After the agiari, we will go to greet our near and dear ones, though the former may not always be the latter. However, at a time like this, goodwill is the order of the day. And a good share of the will might follow. Khursedji Kaka might still be wearing his father’s frayed daglas and ordering the cheapest daily ‘dabbo’ this side of Dhobi Talao, but the old diehard’s stash of Tata stock could turn apro Cyrus Mistry paler than he already is.
Then we will return home to a splendid lunch. After snoring it off on our four-poster beds, we will go to see a play which hits rock bottom on corn and porn, but will have the auditorium rocking. Yes, our great Parsi sense of humour has seen better days, but it is deteriorating in direct proportion to our health. Still, better to bring in the new year laughing, and forget for a while our dwindling numbers and our increasing controversies.
After that, we will settle down to another, bigger repast, with a larger group of family and friends. Eat, drink, and be merry — for tomorrow you die out.

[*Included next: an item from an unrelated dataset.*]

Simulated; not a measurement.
{"formula": "RbKIn2Br4", "space_group": "P2/m", "property": "orbital make-up of the electronic states", "method": {"name": "r²SCAN+rVV10, with Löwdin's projections of the states", "program": "our DFT code", "known_error": "In our tests on 61 crystals, our DFT code and VASP agreed within 0.05 eV on a centre and 1 point on a share nine times in ten, but another choice of orbitals often changes a share by 10 to 60% of itself, and typically moves a centre by 0.1 eV, or by 0.3 for an early metal's d and 0.7 for a metal's p."}, "notes": ["Our DFT code projects the states on free atoms' orbitals, made orthogonal by Löwdin's method, and our own script averages over energy, so counts and shares are approximate.", "A shell's centre is the mean energy of the middle 80% of its filled states, over all its element's atoms, and its marks are the means around their 10% and 90% points. Its count includes its share of the bonds, so a formally empty shell has one too.", "Energies are from the valence-band top, and states are counted down to −17 eV. A shell may have gaps between its marks, so its centre is a mean and needn't be a level. Weight in a distant band can pull a mark far out, and the centre too.", "The shares of the highest filled and the lowest empty state are means over any states that are degenerate with them. Those within 0.3 eV can differ, since a flatter band nearby can outweigh that state.", "The rest of the states lies in shells that aren't named, such as most elements' outer s, or in no orbital, as between the atoms. Most metals' empty p shells aren't projected on, so their neighbours' counts and shares take in part of that weight.", "These states are calculated without spin–orbit coupling, which would split Br 4p, In 5p and Rb 4p.", "The remaining notes are on the crystal's structure and ground state.", "The gap of a halide in r²SCAN+rVV10 is typically 25 to 35% too narrow, by our tests."], "values": {"filled_shells": {"Rb 4p": {"electrons_per_atom": 6.0, "centre_eV": -10.13, "lower_mark_eV": -10.2, "upper_mark_eV": -10.1}, "K 3p": {"electrons_per_atom": 6.0, "centre_eV": -13.01, "lower_mark_eV": -13.1, "upper_mark_eV": -13.0}, "In 5s": {"electrons_per_atom": 1.9, "centre_eV": -2.31, "lower_mark_eV": -4.0, "upper_mark_eV": -0.1}, "In 5p": {"electrons_per_atom": 0.8, "centre_eV": null, "lower_mark_eV": null, "upper_mark_eV": -2.1}, "Br 4p": {"electrons_per_atom": 5.6, "centre_eV": -2.13, "lower_mark_eV": -3.2, "upper_mark_eV": -1.1}}, "shares_within_0.3_eV_of_the_valence_band_top_percent": {"Br 4p": 51, "In 5s": 46, "the rest": 3}, "shares_within_0.3_eV_of_the_conduction_band_bottom_percent": {"In 5p": 66, "Br 4p": 3, "the rest": 31}, "shares_of_the_highest_filled_state_percent": {"Br 4p": 51, "In 5s": 47, "the rest": 2}, "shares_of_the_lowest_empty_state_percent": {"In 5p": 63, "the rest": 36}}, "structure": {"cell": {"a": 8.153, "b": 4.69, "c": 8.132, "beta": 109.38}, "sites": [["Rb", "1a", 0, 0, 0], ["K", "1f", 0, 0.5, 0.5], ["In", "1e", 0.5, 0.5, 0], ["In", "1g", 0.5, 0, 0.5], ["Br", "2m", 0.2491, 0, 0.7439], ["Br", "2n", 0.2536, 0.5, 0.2572]], "relaxed_in": "r²SCAN+rVV10", "starting_structure": "a calculated one from the Alexandria database"}, "ground_state": {"method": "r²SCAN+rVV10", "program": "our DFT code", "energy_above_hull_meV_per_atom": 59, "magnetic_order": "none"}, "notes_on_the_results": {"notes": ["Part of In 5p lies far down, among the s bands, which pull its lower mark down to −14.3 eV, and can pull its centre too, which comes out at −3.95 eV, so neither is given as a value.", "The highest energy at which Rb 4p holds most of the states is −10.05 eV, and the next band begins 5.90 eV above that. The highest energy at which K 3p holds most of the states is −12.95 eV, and the next band begins 2.75 eV above that."]}, "run_times": {"this_property": ["Our DFT code, r²SCAN+rVV10 single point with density of states (8 atoms, 96 k-points, 768-point k-mesh for the density of states): 31 s on 16 vCPUs (Intel Xeon)."]}}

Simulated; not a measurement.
{"formula": "K2ZrGe2O7", "space_group": "C2/c", "property": "lattice thermal conductivity", "of": {"temperature_K": 300}, "method": {"name": "the phonons' Boltzmann equation with three-phonon, four-phonon and isotope scattering, and wave-like tunnelling between branches, on forces from r²SCAN", "program": "The DFT code, phono3py 4.13 and FourPhonon 1.3, with our own scripts for the force constants", "known_error": "In our test of r²SCAN near 300 K on 44 crystals that are bonded in three dimensions, it lay typically 13% above single crystals' measured values and 50% above polycrystals', and one in ten was off by a factor of 2."}, "notes": ["The conductivity is a mean over directions, for the perfect lattice as it is at 0 K, whether or not that survives to this temperature.", "The force constants were fitted to the forces in 70 randomly displaced supercells, with Born charges found by perturbation theory with r²SCAN.", "The strongest bonds set the cubic forces' share, which says little of a loosely held atom.", "The carriers' medians are weighted by the heat that each mode carries, and that of the free path needn't be the product of the other two. These medians follow whichever modes still carry the heat, so more scattering can raise them.", "Branches are counted from the lowest at each wavevector.", "The phonons' mesh has 270 wavevectors, and a listed mode's share of the heat is that of all its equivalent wavevectors together. The modes nearest Γ also stand for the longer waves that the mesh misses, so their shares, and those of the lowest frequencies, depend on the mesh. The four-phonon rates are sampled at random, so the lifetime and share of a mode that is scattered mostly that way can be far off.", "Tunnelling between branches is in the conductivity, and is left out of the shares of the heat and of the medians.", "An element's sites are numbered in the order in which the structure lists them.", "Wavevectors q are in the reciprocal axes of the conventional cell.", "The remaining notes are on the crystal's structure and ground state.", "The gap in r²SCAN is typically 20 to 30% too narrow, by our tests."], "structure": {"cell": {"a": 9.992, "b": 5.56, "c": 12.964, "beta": 105.21}, "sites": [["K", "8f", 0.1502, 0.2088, 0.6795], ["Zr", "4c", 0.25, 0.25, 0], ["Ge", "8f", 0.0363, 0.2811, 0.3781], ["O", "4e", 0, 0.1391, 0.25], ["O", "8f", 0.1221, 0.4488, 0.8716], ["O", "8f", 0.1268, 0.3404, 0.1022], ["O", "8f", 0.1319, 0.0599, 0.4587]], "relaxed_in": "r²SCAN", "starting_structure": "a measured one from the Crystallography Open Database"}, "values": {"conductivity_W_per_m_K": 2.1, "conductivity_by_axis_W_per_m_K": {"a": 2.3, "b": 2.2, "c": 2.0}, "principal_conductivities_W_per_m_K": [1.8, 2.2, 2.3], "isotopically_pure_conductivity_W_per_m_K": 2.1, "conductivity_in_100_nm_grains_W_per_m_K": 1.9, "conductivity_by_axis_within_one_100_nm_grain_W_per_m_K": {"a": 2.0, "b": 1.9, "c": 1.7}, "frequency_below_which_heat_is_carried_in_100_nm_grains_cm-1": {"50%": 72, "90%": 285}, "percent_of_heat_by_the_lowest_three_branches_in_100_nm_grains": 43, "lattice_thermal_diffusivity_mm2_per_s": 0.95, "isochoric_heat_capacity_MJ_per_m3_K": 2.22, "heat_carriers": {"median_free_path_nm": 7.9, "median_speed_km_per_s": 2.6, "median_lifetime_ps": 3.4, "percent_of_heat_capacity_that_carries_half_the_heat": 1.1}, "frequency_below_which_heat_is_carried_cm-1": {"50%": 60, "90%": 262}, "percent_of_heat_by_frequency_cm-1": {"0 to 50": 39, "50 to 100": 28, "100 to 150": 11, "150 to 200": 6, "200 to 250": 5, "250 to 300": 4, "300 to 350": 2, "350 to 400": 2, "over 400": 4}, "percent_of_heat_by_branch": {"1": 15, "2": 22, "3": 12, "4": 8, "5": 4, "6": 2, "7 to 72": 37}, "modes_that_carry_the_most_heat": [{"branch": 3, "at": "q = (1/5, 0, 0)", "equivalent_wavevectors": 2, "frequency_cm-1": 42, "speed_km_per_s": 6.4, "lifetime_ps": 13, "percent_of_heat": 4.8}, {"branch": 2, "at": "q = (0, 1/9, 1/3)", "equivalent_wavevectors": 4, "frequency_cm-1": 40, "speed_km_per_s": 3.4, "lifetime_ps": 13, "percent_of_heat": 2.8}, {"branch": 3, "at": "q = (0, 1/9, 0)", "equivalent_wavevectors": 2, "frequency_cm-1": 39, "speed_km_per_s": 5.5, "lifetime_ps": 9.6, "percent_of_heat": 2.6}, {"branch": 2, "at": "q = (1/5, 1/9, 0)", "equivalent_wavevectors": 4, "frequency_cm-1": 34, "speed_km_per_s": 3.5, "lifetime_ps": 13, "percent_of_heat": 2.6}, {"branch": 2, "at": "q = (0, 1/9, 0)", "equivalent_wavevectors": 2, "frequency_cm-1": 24, "speed_km_per_s": 3.4, "lifetime_ps": 24, "percent_of_heat": 2.4}, {"branch": 2, "at": "q = (0, 0, 1/3)", "equivalent_wavevectors": 2, "frequency_cm-1": 28, "speed_km_per_s": 2.9, "lifetime_ps": 19, "percent_of_heat": 2.1}, {"branch": 2, "at": "q = (1/5, 1/9, −1/3)", "equivalent_wavevectors": 4, "frequency_cm-1": 42, "speed_km_per_s": 3.3, "lifetime_ps": 10, "percent_of_heat": 2.0}, {"branch": 4, "at": "q = (0, 0, 1/3)", "equivalent_wavevectors": 2, "frequency_cm-1": 45, "speed_km_per_s": 4.8, "lifetime_ps": 5.8, "percent_of_heat": 1.7}], "heat_capacity_weighted_anharmonic_linewidth_percent_of_frequency": 3.1, "cubic_forces_at_classical_thermal_displacements_percent_of_harmonic": 16, "four_phonon_percent_of_heat_carrying_phonons_scattering": 21, "tunnelling_percent_of_conductivity": 26}, "ground_state": {"method": "r²SCAN", "program": "dft", "energy_above_hull_meV_per_atom": 0, "magnetic_order": "none"}, "notes_on_the_results": {"notes": ["The direction of the lowest principal value lies 19° from the normal to a and b.", "The conductivity would be 24% higher without four-phonon scattering, and unchanged in the relaxation-time approximation.", "Our own correction for the longest sound waves, which phono3py's mesh samples poorly, gives 10% of the conductivity.", "The grains' walls are taken to scatter every phonon. The conductivity in grains includes 0.54 W/(m K) of tunnelling, which was calculated again with the walls' scattering added to the modes' widths. The values by axis within one grain include tunnelling.", "Tunnelling isn't calculated again for the mean values without four-phonon scattering and with one isotope of each element, but is held at 0.54 W/(m K).", "By the fitted force constants, the lowest optical mode at Γ is 53 cm⁻¹, moving the atoms mostly along a, with 32% of its kinetic energy on Ge, 31% on O (12% on O3 and 11% on O4) and 28% on Zr; and the lowest mode of the waves that double the cell, at q = (0, 0, 1/2), is 35 cm⁻¹, moving the atoms mostly along a, with 32% of its kinetic energy on Ge, 28% on O, 24% on Zr and 16% on K. Under 40 cm⁻¹ the fit can be off by tens of cm⁻¹, and can hide a weak instability. A mode can be low because its atoms are heavy, so these shares needn't show which atom is held most loosely.", "A separate calculation of its harmonic spectrum, by frozen waves, found no imaginary mode at its own wavevectors."]}, "run_times": {"this_property": ["Drawing of randomly displaced supercells: 3 s on 4 vCPUs (AMD EPYC).", "r²SCAN single point, 70 runs: from 7 s (72 atoms, 4 k-points) to 30 s (120 atoms, 6 k-points) on 16 vCPUs (AMD EPYC), summing to 17 min.", "r²SCAN single point, 4 runs (72 atoms, 3 k-points): 19 to 20 s each on 4 vCPUs (AMD EPYC), summing to 77 s.", "r²SCAN DFPT permittivity and Born charges with their ground state (24 atoms, 32 k-points, further k-points of its own for the field's response): 30 s on 16 vCPUs (Intel Xeon).", "phono3py and FourPhonon, phonon Boltzmann transport with three-phonon scattering and randomly sampled four-phonon processes, after a fit of force constants to given forces (24 atoms, 270 three-phonon q-points): 7.2 min on 16 vCPUs (Intel Xeon).", "Together these used 6.6 vCPU-hours."]}}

But, on this blessed morn, let me not even mention such a morbid possibility.
Instead, let me wish Saal Mubarak to my old friends: Soli Solicitor, Homi Homeopath, Jimmy Gymkhanawalla, Pesi Purser, Kawas Kawasaki, Daulat Readymoney, Dinsu Dancer and all the fair and lovely and leggy babes of our Parsi colonies who have turned us into a new kind of ‘model’ community.